To see how particular municipalities have trended over time, select this drop down.
This chart shows the Moody’s rating for each municipality over time, and I’ve converted these scores to a numeric axis with higher ratings listed above lower ratings. The annotations on the left and right side show the absolute rating each town had at the beginning and end of periods displayed.
How Would Debt Exclusions Impact Your Town’s or City’s Rating?
A municipality’s level of indebtedness can be compared to the total Equalized Valuation (EQV).
Towns with debt below 1% of EQV tend to have higher ratings, while towns above 4% of EQV have the lowest ratings. Massachusetts law prohibits a municipality from borrowing more than 5% of its EQV.

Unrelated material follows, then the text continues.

Simulation summary

* Hf2TiNbN4 [Imma], ordered, space group Imma, 46% unlike pairs: PET-MAD-S 1.6 (machine-learned potential) volume 11 Å³ per atom
* scheelite hafnium germanate, under uniaxial strain of -1.5% in the [100] direction: PBE volume 10 Å³ per atom [measured: unstrained HfGeO4 (I41/a): volume = 10.34 Å³/atom (diffraction)]
* Ga7N4As3 [R3m]: PBE volume 16 Å³ per atom
* ordered Cd0.5Hg0.5Se [P3m1]: PET-OMat-S (machine-learned potential) volume 30 Å³ per atom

Therefore passing numerous debt exclusions before an expansion of EQV occurs may threaten to lower a town’s bond rating, and thereby increase future borrowing costs.
Aaa: Obligations rated Aaa are judged to be of the highest quality, subject to the lowest level of credit risk.
Aa: Obligations rated Aa are judged to be of high quality and are subject to very low credit risk.
A: Obligations rated A are judged to be upper-medium grade and are subject to low credit risk.
Baa: Obligations rated Baa are judged to be medium-grade and subject to moderate credit risk and as such may possess certain speculative characteristics.
Ba: Obligations rated Ba are judged to be speculative and are subject to substantial credit risk.
B: Obligations rated B are considered speculative and are subject to high credit risk.
For ratings below Aaa, Moody’s now attaches to these ratings a number 1, 2, or 3, with 1 indicating the higher end of the category, and 3 indicating the lower end of the category. For purposes of the chart above, I have treated each level as an equal interval, so Ba2 to Ba1 is the same interval as Ba1 to Baa3.
Many towns show a Moody’s upgrade around 2009, and this can be seen by varying the town selected. Of course, this does not apply to previously Aaa rated towns.